The First Street Tunnel tunnel, which will be 2,700 feet long and 20 feet in diameter when it’s completed, will complement the existing sewer. For stage one of the project, the tunnel will serve as storage for excess storm water. Once stage two is completed by around 2022 or 2023, that storm water will be piped to the Blue Plains Advanced Wastewater Treatment Center, where it will be cleaned to near-drinking water quality before its release into the Anacostia River.

Those on the tour got to meet Lucy Diggs Slowe, a tunnel boring machine named for a local activist who was the first Dean of Women at Howard University. Last used in Dubai, the machine can create about 50 feet of tunnel per day, though the pace began more slowly.

Lucy weighs nearly 1,600 tons. The machine was constructed above ground and then lowered down by crane in 30 foot increments. The machine, which came to D.C. from Dubai, will wrap up its job in December.

“The soil around here is very conducive to tunneling,” says Ron Davis, resident engineer. “It’s just mud, over and over again.” In comparison, a tunnel-boring machine in Seattle was stuck underground for more than a year after breaking down. “There are no showstoppers for us.”

Those who peek into the First Street Tunnel work sites can see what resembles an alien egg hatchery—a number of glistening white knobs growing out of black tubes emerging from the ground.

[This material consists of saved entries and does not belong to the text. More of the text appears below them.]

Relaxed structures: Nb(110) on ZrO2(001) (tetragonal zirconia structure)

The metal film is strained to fit the substrate, and the learned potential PET-MAD placed it. DFT then relaxed the substrate's upper half and the film's two nearest planes, with the rest of the film rigid.

The substrate's slab alone (48 O and 24 Zr atoms), relaxed in r2SCAN+rVV10:
72
Lattice="3.5935 7.187 0 -7.187 7.187 0 0 0 29.4906" pbc="T T F"
O -1.832 3.592 5.5
O 1.761 3.592 5.5
O -5.426 7.185 5.5
O -1.832 7.185 5.5
O 1.761 7.185 5.5
O -1.832 10.779 5.5
Zr -0.037 3.592 6.444
Zr -3.631 7.185 6.444
Zr -0.037 7.185 6.444
Zr 3.556 7.185 6.444
Zr -3.631 10.779 6.444
Zr -0.037 10.779 6.444
O -0.031 1.795 7.387
O -3.624 5.389 7.387
O -0.031 5.389 7.387
O -3.624 8.982 7.387
O -0.031 8.982 7.387
O -3.624 12.576 7.387
O -1.819 3.592 8.101
O 1.775 3.592 8.101
O -5.412 7.186 8.101
O -1.819 7.186 8.101
O 1.775 7.186 8.101
O -1.819 10.779 8.101
Zr -1.796 1.796 9.085
Zr -5.389 5.389 9.085
Zr -1.796 5.389 9.085
Zr 1.798 5.389 9.085
Zr -5.389 8.983 9.085
Zr -1.796 8.983 9.085
O 0 1.797 10.118
O -3.594 5.39 10.118
O 0 5.39 10.118
O -3.593 8.984 10.118
O 0 8.984 10.118
O -3.593 12.577 10.118
O -1.79 3.594 10.741
O -5.385 7.187 10.739
O -1.791 7.189 10.738
O 1.803 7.186 10.739
O -5.385 10.783 10.737
O -1.789 10.778 10.738
Zr -3.594 3.593 11.735
Zr 0 3.597 11.735
Zr -3.595 7.186 11.732
Zr -0.002 7.187 11.731
Zr 3.592 7.185 11.735
Zr -3.595 10.782 11.729
O 0.003 1.798 12.69
O -3.448 5.391 12.689
O 0.144 5.394 12.692
O -3.607 8.986 12.684
O 0.017 8.981 12.698
O -3.434 12.574 12.687
O -1.7 3.597 13.476
O -5.298 7.187 13.481
O -1.708 7.193 13.47
O 1.903 7.181 13.475
O -5.302 10.785 13.475
O -1.696 10.774 13.473
Zr -1.454 1.797 14.401
Zr -1.971 5.394 14.396
Zr 1.621 5.392 14.405
Zr -5.049 8.987 14.405
Zr -1.447 8.982 14.41
Zr -1.969 12.573 14.397
O 0.313 1.805 15.335
O -3.731 5.385 15.331
O -0.143 5.405 15.335
O -3.277 8.984 15.329
O 0.319 8.976 15.343
O -3.731 12.567 15.331

The substrate's slab alone (48 O and 24 Zr atoms), relaxed in r2SCAN+rVV10:
72
Lattice="3.5935 7.187 0 -7.187 7.187 0 0 0 29.4906" pbc="T T F"
O -1.832 3.592 5.5
O 1.761 3.592 5.5
O -5.426 7.185 5.5
O -1.832 7.185 5.5
O 1.761 7.185 5.5
O -1.832 10.779 5.5
Zr -0.037 3.592 6.444
Zr -3.631 7.185 6.444
Zr -0.037 7.185 6.444
Zr 3.556 7.185 6.444
Zr -3.631 10.779 6.444
Zr -0.037 10.779 6.444
O -0.031 1.795 7.387
O -3.624 5.389 7.387
O -0.031 5.389 7.387
O -3.624 8.982 7.387
O -0.031 8.982 7.387
O -3.624 12.576 7.387
O -1.819 3.592 8.101
O 1.775 3.592 8.101
O -5.412 7.186 8.101
O -1.819 7.186 8.101
O 1.775 7.186 8.101
O -1.819 10.779 8.101
Zr -1.796 1.796 9.085
Zr -5.389 5.389 9.085
Zr -1.796 5.389 9.085
Zr 1.798 5.389 9.085
Zr -5.389 8.983 9.085
Zr -1.796 8.983 9.085
O 0 1.797 10.118
O -3.594 5.39 10.118
O 0 5.39 10.118
O -3.593 8.984 10.118
O 0 8.984 10.118
O -3.593 12.577 10.118
O -1.798 3.593 10.73
O 1.796 3.593 10.73
O -5.391 7.187 10.73
O -1.798 7.187 10.73
O 1.796 7.187 10.73
O -1.798 10.78 10.73
Zr -0.001 3.588 11.728
Zr -3.595 7.181 11.728
Zr -0.001 7.181 11.728
Zr -3.595 10.775 11.728
Zr -0.001 10.775 11.728
Zr -3.595 14.368 11.728
O -0.005 1.791 12.699
O -3.599 5.385 12.699
O -0.005 5.385 12.699
O -3.599 8.978 12.699
O -0.005 8.978 12.699
O -3.599 12.572 12.699
O -1.808 3.587 13.439
O 1.786 3.587 13.439
O -5.401 7.181 13.439
O -1.808 7.181 13.439
O 1.786 7.181 13.439
O -1.808 10.774 13.439
Zr -1.816 5.384 14.374
Zr 1.777 5.384 14.374
Zr -5.41 8.977 14.374
Zr -1.816 8.977 14.374
Zr 1.777 8.977 14.374
Zr -1.816 12.571 14.374
O -0.018 1.79 15.314
O -3.611 5.384 15.314
O -0.018 5.384 15.314
O -3.611 8.977 15.314
O -0.018 8.977 15.314
O -3.611 12.571 15.314

The strained film alone (40 Nb atoms), relaxed in r2SCAN+rVV10:
40
Lattice="3.5935 7.187 0 -7.187 7.187 0 0 0 29.4906" pbc="T T F"
Nb 0.643 1.817 17.584
Nb -1.872 3.254 17.584
Nb -4.388 4.692 17.584
Nb 1.002 4.692 17.584
Nb -1.513 6.129 17.584
Nb -4.029 7.566 17.584
Nb 1.362 7.566 17.584
Nb -1.154 9.004 17.584
Nb -3.669 10.441 17.584
Nb -3.31 13.316 17.584
Nb -0.794 1.097 19.798
Nb -0.434 3.972 19.798
Nb -2.95 5.409 19.798
Nb 2.44 5.409 19.798
Nb -5.465 6.846 19.798
Nb -0.075 6.846 19.798
Nb -2.591 8.284 19.798
Nb -5.106 9.721 19.798
Nb 0.284 9.721 19.798
Nb -2.231 11.159 19.798
Nb 0.646 1.815 22.119
Nb -1.869 3.253 22.119
Nb -4.385 4.69 22.119
Nb 1.005 4.69 22.119
Nb -1.51 6.128 22.119
Nb -4.026 7.565 22.119
Nb 1.365 7.565 22.119
Nb -1.151 9.002 22.119
Nb -3.666 10.44 22.119
Nb -3.307 13.315 22.119
Nb -0.791 1.097 24.45
Nb -0.432 3.971 24.45
Nb -2.948 5.409 24.45
Nb 2.443 5.409 24.45
Nb -5.463 6.846 24.45
Nb -0.073 6.846 24.45
Nb -2.588 8.284 24.45
Nb -5.104 9.721 24.45
Nb 0.287 9.721 24.45
Nb -2.229 11.159 24.45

So, what are these would-be alien eggs?

According to D.C. Water, they’re a surface-level clue that the project is employing a process called ground freezing. They’re using giant refrigerators, known as “freeze plants,” near the main work site on Channing Street and 1st Street NW to cool brine, a saltwater mixture that gets pumped through the ground using pipes. The seeming alien eggs are condensation from the brine when it reaches the surface.

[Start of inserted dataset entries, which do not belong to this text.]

Relaxed crystal structures

Ba8Mo8O23 (P4/mmm), relaxed in r2SCAN:
{"group": "P4/mmm", "cell": {"a": 8.083, "c": 8.179}, "sites": [["Ba", "4j", 0.2526, 0.2526, 0], ["Ba", "4k", 0.2486, 0.2486, 0.5], ["Mo", "2g", 0, 0, 0.246], ["Mo", "4i", 0, 0.5, 0.2491], ["Mo", "2h", 0.5, 0.5, 0.2513], ["O", "1b", 0, 0, 0.5], ["O", "1c", 0.5, 0.5, 0], ["O", "1d", 0.5, 0.5, 0.5], ["O", "2f", 0, 0.5, 0], ["O", "2e", 0, 0.5, 0.5], ["O", "8s", 0.248, 0, 0.2448], ["O", "8t", 0.2499, 0.5, 0.2507]]}

Ba2RuNbO6 (Pm-3m), relaxed in r2SCAN:
{"group": "Pm-3m", "cell": {"a": 8.118}, "sites": [["Ba", "8g", 0.2413, 0.2413, 0.2413], ["Ru", "1a", 0, 0, 0], ["Ru", "3d", 0.5, 0, 0], ["Nb", "3c", 0, 0.5, 0.5], ["Nb", "1b", 0.5, 0.5, 0.5], ["O", "6e", 0.2485, 0, 0], ["O", "12h", 0.2565, 0.5, 0], ["O", "6f", 0.2541, 0.5, 0.5]]}

Ba2CuNbO6 (I41/amd), relaxed in r2SCAN:
{"group": "I4_1/amd", "origin": 1, "cell": {"a": 8.073, "c": 16.186}, "sites": [["Ba", "16g", 0.2386, 0.2386, 0], ["Cu", "8e", 0, 0, 0.1247], ["Nb", "8e", 0, 0, 0.3739], ["O", "4a", 0, 0, 0], ["O", "4b", 0, 0, 0.5], ["O", "8e", 0, 0, 0.2552], ["O", "8c", 0, 0.25, 0.125], ["O", "8d", 0, 0.25, 0.625], ["O", "16h", 0, 0.2449, 0.3776]]}

Ba7Cu3Nb4O21 (R3), relaxed in r2SCAN:
{"group": "R3", "cell": {"a": 15.198, "c": 7.039}, "sites": [["Ba", "3a", 0, 0, 0.5], ["Ba", "9b", 0.245, 0.2002, 0.8361], ["Ba", "9b", 0.7605, 0.8139, 0.17], ["Cu", "9b", 0.243, 0.1935, 0.3344], ["Nb", "3a", 0, 0, 0.0164], ["Nb", "9b", 0.7634, 0.8129, 0.6654], ["O", "9b", 0.1165, 0.0912, 0.1614], ["O", "9b", 0.3581, 0.2862, 0.5019], ["O", "9b", 0.6, 0.4813, 0.8438], ["O", "9b", 0.8296, 0.6645, 0.1684], ["O", "9b", 0.0734, 0.8595, 0.5065], ["O", "9b", 0.3092, 0.0473, 0.8405], ["O", "9b", 0.5476, 0.2384, 0.1659]]}

Ba8Cu3Nb5O24 (Amm2), relaxed in r2SCAN:
{"group": "Amm2", "cell": {"a": 4.003, "b": 32.67, "c": 8.442}, "sites": [["Ba", "4e", 0.5, 0.0606, 0.2216], ["Ba", "4e", 0.5, 0.0603, 0.7834], ["Ba", "4e", 0.5, 0.1812, 0.232], ["Ba", "4e", 0.5, 0.1812, 0.7633], ["Cu", "2a", 0, 0, 0.0037], ["Cu", "4d", 0, 0.121, -0.0005], ["Nb", "4d", 0, 0.2515, -0.0138], ["Nb", "4d", 0, 0.378, 0.0031], ["Nb", "2a", 0, 0, 0.5025], ["O", "2b", 0.5, 0, 0.0033], ["O", "4e", 0.5, 0.1249, 0.001], ["O", "4e", 0.5, 0.2527, 1.0114], ["O", "4e", 0.5, 0.3744, 0.0036], ["O", "2b", 0.5, 0, 0.5024], ["O", "4d", 0, 0.0595, 0.003], ["O", "4d", 0, 0.1935, 0.0074], ["O", "4d", 0, 0.3124, 0.0092], ["O", "4d", 0, 0.4374, 0.0027], ["O", "2a", 0, 0, 0.2744], ["O", "2a", 0, 0, 0.7303], ["O", "4d", 0, 0.1261, 0.2745], ["O", "4d", 0, 0.1255, 0.7339], ["O", "4d", 0, 0.2493, 0.2637]]}

Ba6Cu2Nb5O21 (P2/m), relaxed in r2SCAN:
{"group": "P2/m", "cell": {"a": 9.224, "b": 4.011, "c": 12.77, "beta": 97.1}, "sites": [["Ba", "2n", 0.1577, 0.5, 0.2102], ["Ba", "2n", 0.5661, 0.5, 0.3478], ["Ba", "2n", 0.6938, 0.5, 0.0678], ["Cu", "2m", 0.4234, 0, 0.1364], ["Nb", "1a", 0, 0, 0], ["Nb", "2m", 0.8637, 0, 0.2941], ["Nb", "2m", 0.2805, 0, 0.4271], ["O", "1b", 0, 0.5, 0], ["O", "2n", 0.4282, 0.5, 0.1444], ["O", "2n", 0.8744, 0.5, 0.2877], ["O", "2n", 0.2952, 0.5, 0.4322], ["O", "2m", 0.2038, 0, 0.0633], ["O", "2m", 0.6737, 0, 0.2212], ["O", "2m", 0.0866, 0, 0.3539], ["O", "1g", 0.5, 0, 0.5], ["O", "1d", 0.5, 0, 0], ["O", "2m", 0.9412, 0, 0.1459], ["O", "2m", 0.3594, 0, 0.2927], ["O", "2m", 0.7823, 0, 0.4265]]}

Ba7Ru3Nb4O21 (R3), relaxed in r2SCAN:
{"group": "R3", "cell": {"a": 15.208, "c": 7.048}, "sites": [["Ba", "3a", 0, 0, 0.5], ["Ba", "9b", 0.2451, 0.2006, 0.8349], ["Ba", "9b", 0.7603, 0.8133, 0.1675], ["Ru", "9b", 0.2379, 0.1883, 0.3342], ["Nb", "3a", 0, 0, 0.0114], ["Nb", "9b", 0.7629, 0.812, 0.6646], ["O", "9b", 0.1169, 0.092, 0.1644], ["O", "9b", 0.3581, 0.2839, 0.5013], ["O", "9b", 0.5991, 0.4797, 0.8381], ["O", "9b", 0.8286, 0.6642, 0.1625], ["O", "9b", 0.0731, 0.8601, 0.5059], ["O", "9b", 0.3094, 0.0476, 0.8339], ["O", "9b", 0.5484, 0.2383, 0.1678]]}

BaMoO3 (P63/mmc), relaxed in r2SCAN:
{"group": "P6_3/mmc", "cell": {"a": 5.813, "c": 13.98}, "sites": [["Ba", "2b", 0, 0, 0.25], ["Ba", "4f", "1/3", "2/3", 0.0957], ["Mo", "2a", 0, 0, 0], ["Mo", "4f", "1/3", "2/3", 0.8407], ["O", "6h", 0.5064, 0.0128, 0.25], ["O", "12k", 0.8356, 0.6712, 0.0806]]}

BaMoO3 (Pn-3), relaxed in r2SCAN:
{"group": "Pn-3", "origin": 2, "cell": {"a": 9.556}, "sites": [["Ba", "8e", 0.4024, 0.4024, 0.4024], ["Ba", "4b", 0, 0, 0], ["Mo", "12g", 0.3832, 0.75, 0.25], ["O", "12f", 0.5827, 0.25, 0.25], ["O", "24h", 0.6061, 0.2536, 0.5422]]}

We got to touch some of the “muck” taken from the ground and it felt as cold as a refrigerator shelf.

By creating these ice walls underground, the project avoids some of the noise and vibrations associated with other methods, like using concrete. Hawkins says the inclusion of ground freezing in Skanska Jay Dee’s proposal is what gave them the edge over other contractors.

Residents in the affected neighborhood still point to the ongoing construction as the cause of home damage and disturbance.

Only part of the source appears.